TVA nuclear reactor needs $200 million repair

 

SPRING CITY, Tenn. - Oct 7 (The Associated Press)

 

Eight years into a licensed 40-year lifetime, the $7 billion Watts Bar nuclear station needs a $200 million repair.

The Tennessee Valley Authority plans to replace four steam generators at the single-reactor plant located about 40 miles south of Knoxville. The plant began operation in 1996 after 23 years of interrupted construction.

TVA is not alone. Utilities across the nation are having to replace these expensive pieces of equipment at pressurized water reactors like Watts Bar because of leaking tubes affecting power generation.

"You reach a point where you have to make a business decision to either have less output from the plant or to replace the steam generator," said Paul Trudel, project engineer for the steam generator replacement.
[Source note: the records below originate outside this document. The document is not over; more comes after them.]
According to ML-r²SCAN+rVV10, a-Si0.54B0.25Ge0.21O1.88 (remark: a learned potential made the glass) has a dens. of 2.46 g/cm3. At the ML-r2SCAN level, P0.36Fe0.29Al0.19Co0.16 metallic glass (remark: a learned potential made the glass) shows a dens. of 5.58 g/cm3. According to ML-r²SCAN+rVV10, amorphous aluminum silicon oxynitride (Al0.82Si0.18O0.667N0.615) (remark: a learned potential made the glass) has a dens. of 3.08 g/cm3. At the ML-r²SCAN+rVV10 level, amorphous Sb67Hf23Sn10 oxide (remark: a learned potential made the glass) shows a dens. of 6.54 g/cm3.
Properties predicted by machine learning for possibly hypothetical materials (not calculations)

1. SrNi$_2$S$_2$(100) (I4$_1$/amd): ML-DFT-r2SCAN VBM depth below vacuum 3.8 eV
2. Ag8Te3Pd8S2 (C2/m): ML-DFT-r2SCAN enthalpy of formation -0.2 eV atom⁻¹
3. Cr$_5$B$_3$(001)/tetragonal ZrO$_2$(101) interface: ML-r2SCAN+rVV10 with HSE06 band edges (remark: this method failed a lab check) electron Schottky barrier 1.5 eV
4. bilayer MnTe2: ML-r2SCAN+rVV10 (remark: this method failed a lab check) reversible work of separation per unit interface area 0.38 J m⁻²
5. C$_{19}$H$_{15}$N$_3$ (Fd$\bar{3}$m): ML-r2SCAN+rVV10 m$_h$* 8 m0
6. junction between GaAsSb (Sb content 68.75%) and Al$_{0.25}$Ga$_{0.75}$As$_{0.5}$Sb$_{0.5}$, pseudomorphic on InP(001): ML-HSE06 with spin–orbit coupling (remark: this method failed a lab check) hole barrier from the first layer into the second layer 0.3 eV
7. Ca$_6$Se$_5$S (C2/m), neutral S vacancy, S-rich: ML-r2SCAN+rVV10 formation energy E$_f$ 5.6 eV
8. TlLaP$_2$S$_6$ (Cc): ML-r2SCAN+rVV10 m$_h$* 2.1 m0
9. HfSeS (P2$_1$/m): ML-r2SCAN+rVV10 bulk modulus K 36 GPa
10. YPdAg (Pnma): ML-r2SCAN+rVV10 estimated E$_{gap}$ 0.0 eV
11. Ni$_3$Al deposited on a-ZrO$_2$, with 7 O/nm² at the interface: ML-DFT-r2SCAN (remark: a learned potential made the glass) unrelaxed W$_{ad}$ 3.7 J m⁻²
12. Hf3Sc4WN10 (R-3c): ML-DFT-r2SCAN ε(0) 74
13. Cu$_2$CdSnTe$_4$(101)/SrBi$_2$O$_4$(100) junction: ML-r2SCAN+rVV10 (remark: this method failed a lab check) work of separation (WoS) 0.3 J m⁻²
14. AgPtSbS$_2$ (Cmc2$_1$), neutral S vacancy, S-rich: ML-DFT-r2SCAN formation energy E$_f$ 1.6 eV
15. BaCa$_2$Si$_3$O$_9$ (P$\bar{1}$), K dopant on a Ba site: ML-DFT-HSE06 (remark: further charges may be stable) transition level ε(+/0) measured from the VBM 0.3 eV
16. amorphous Sn71W21La4Ta4 oxide: ML-DFT-r2SCAN (remark: a learned potential made the glass) static k value 15
17. amorphous Sn$_{0.62}$In$_{0.24}$Ga$_{0.14}$O$_{1.81}$: ML-r2SCAN+rVV10 (remark: a learned potential made the glass) ΔE$_f$ -1.8 eV atom⁻¹
18. PdAu$_2$BaS$_4$ (Ibam), temperature: 300: ML-r2SCAN+rVV10 κ$_L$ (avg., isotopically pure, 300 K, r2SCAN-BTE) 1.4 W m-1 K-1
19. Ba$_8$In$_3$AgPd$_4$Au (P4/mmm): ML-DFT-r2SCAN bulk modulus K 31 GPa
20. SiGe/a-Ge$_{0.6}$Hf$_{0.4}$O$_{1.22}$N$_{0.52}$ interface: ML-r2SCAN with hybrid band edges (remark: a learned potential made the glass; this method failed a lab check) conduction-edge offset (barrier for electrons) 1.1 eV
21. Np$_2$N$_2$Se(103) (I4/mmm): ML-DFT-r2SCAN WF 3.5 eV
22. YbCrF6 (R-3): ML-r2SCAN+U m$_h$* 14 m0
23. Cs$_2$TaOBr$_5$ (I4mm): ML-r2SCAN+rVV10 m$_h$* 1.8 m0
24. RbIr$_5$Ge$_2$ (P4/mmm): ML-DFT-r2SCAN shear modulus G 43 GPa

# Learned estimates of DFT results for real and hypothetical materials

ML-r²SCAN gives the (010) surface of Ca2SrIn2O6 (C2/c) an E_vac − E_VBM of 4.77 eV.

# Neural-network predictions (not calculations)

| Crystal | Space group | Theory | C13 [GPa] |
|---|---|---|---|
| monoclinic La8Hf3As8Pt | Pm | ML-r²SCAN+rVV10 | 50 |
| TiPt6Zn | P4/mmm | ML-DFT (r2SCAN) | 201 |
| monoclinic SmIn5Ga3IO10 | P2_1 | ML-DFT (r2SCAN) | 55 |
| orthorhombic Ca2RhIrSn4 | Amm2 | ML-DFT (r2SCAN) | 45 |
LaCuGa3 in I4mm, (110) surface by ML-r²SCAN → work function 3.77 eV
Ba3IrPt in R-3m, (10-14) face by ML-r²SCAN → work function 2.34 eV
According to ML-r2SCAN with HSE06's shift, amorphous Nb oxynitride with 55% N (remark: a learned potential made the glass; this method failed a lab check) has a predicted Tauc gap of 2.8 eV.
According to ML-r2SCAN with HSE06's shift, amorphous Ge35Sb21Se28Te16 (remark: a learned potential made the glass; this method failed a lab check) has a predicted Tauc gap of 0.5 eV.
At the ML-r2SCAN with HSE06's shift level, glassy Si0.74Sb0.17Te0.09 (remark: a learned potential made the glass; this method failed a lab check) shows a predicted Tauc gap of 0.8 eV.
At the ML-r2SCAN with HSE06's shift level, glassy W0.3Te0.15Se0.24S0.31 (remark: a learned potential made the glass; this method failed a lab check) shows a predicted Tauc gap of 1.7 eV.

The steam generators essentially are heat exchangers. Water from the reactor goes through the generator and is turned into steam, which turns turbines that produce electricity.

In 2003, TVA spent $177 million replacing steam generators on the Unit 1 reactor at Sequoyah nuclear plant near Chattanooga. The federal utility expects to receive Watts Bar's steam generators by late 2005 and install them in 2006.

David Lochbaum, nuclear safety engineer with the Union of Concerned Scientists in Washington, D.C., said the problem can be traced to the stainless steel alloy used in the steam generator tubes.

"The material ... was thought, when the plants were designed and constructed, it wouldn't degrade over 40 years," Lochbaum said. Instead, the metal proved vulnerable "to a number of degradations, corroding, cracking, swelling up."

That can lead to safety problems as well as loss of generation capacity, he said.

The steam generators are no longer made in the United States. TVA will contract with Westinghouse in Chattanooga, which designed the system and will buy and ship the steam generators from Doosan in South Korea.

The old steam generators, having received water from the reactor, are highly radioactive and must be carefully stored. The ones at Sequoyah are encased in a concrete-reinforced bunker and stored at the plant site. TVA plans to store the steam generators at Watts Bar the same way.

TVA is the nation's largest public utility serving 8.5 million people through 158 distributors in Tennessee and parts of Alabama, Kentucky, Georgia, Mississippi, North Carolina and Virginia.